Painting "Squall in the East"
This is a canvas on which I’d begun painting a still life of sunflowers. The flowers died after the first brief session, but this canvas was too good to waste so I decided to paint over it.
I turned it upside down to avoid thinking about what the colors represented.
Painting on location, I placed the horizon above the light patch in the underpainting. After roughing in the sky and water, what's left of the old painting is temporarily standing in for the beach. Then I roughed in some of the foreground, the left of the painting, and roughly delineated trees on the distant cliff.
Now more than half the canvas is covered, though crudely.
I made a first try at defining the freshwater outflow, and began to indicate reflections of the near cliff, leaving patches of the original gold on the left side of the canvas.
Giving more attention to the farthest cliff, I painted a darker line of ocean in the distance, and some waves coming in nearby, finally covering the rubber ducky left by the underpainting.
I repeatedly painted the wedge of ocean and waves as they came to shore, then tried to more accurately depict the distant trees on top of the cliffs.
I painted negative shapes around those trees, giving them a more defined shape. This process continued back and forth, positive to negative, until I was satisfied.
Starting to deal with the foreground, I let the brush do a kind of thoughtless kelp calligraphy, attempting to show movement of the kelp in the freshwater outflow.
More mud in the foreground, then continuing to re-see the sand and muddy flowing water, making a few more adjustments in the foreground and a couple more changes in the wet sand.
I established more planes and values in the distant cliff—as the painting progressed I repainted all parts of the cliff many times over. Every time I had to make a change in that long cliff, I needed to take time to decide exactly where I was looking and what I wanted to include.
I saw more hints of a storm in the distance, so started darkening the sky and distant ocean.

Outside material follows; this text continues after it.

We ran r2SCAN+rVV10 on the reaction CoCp2 → C10H9Co* + H* (by C-H scission; CoCp2 = bis(cyclopentadienyl)cobalt) on bare W(110) slab (supercell area of 1.13 nm²) and found that its Bader partial charge on the reacting W atom in the transition-state structure is 0.34 e, its Bader partial charge on the reacting C atom in the transition-state structure is -0.50 e and its Bader partial charge on the reacting H atom in the transition-state structure is 0.01 e.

One of the marvelous things about not planning is not knowing what nature has in store. When I began, the day was lightly overcast. Little by little the sky cleared and the sun shone brightly where I stood while the squall formed in the east, darkening the distant sky.
I turned my attention to the cliffs, adding a big patch of grayish mauve; I initially placed it to form a connection to the edge of the sand against the water. Later, I modified that patch by inserting openings to the lighter sandstone.
As the sun lowered behind me, it warmed and brightened the cliffs, but its low angle made the sand of the beach and the incoming water grayer.
Getting tired, I scumbled color over a large part of the nearest cliff without carefully looking. At least I was satisfied with the sky, the ocean, and the roughly painted yet suggestive freshwater in the foreground.
After looking at the painting in the studio for a couple of weeks, I more carefully established shapes of trees and vegetation on the cliffs.
In my effort to be accurate, I had obscured some of the warmth and strength in the near cliff and top of the sand, so repainted and simplified those areas.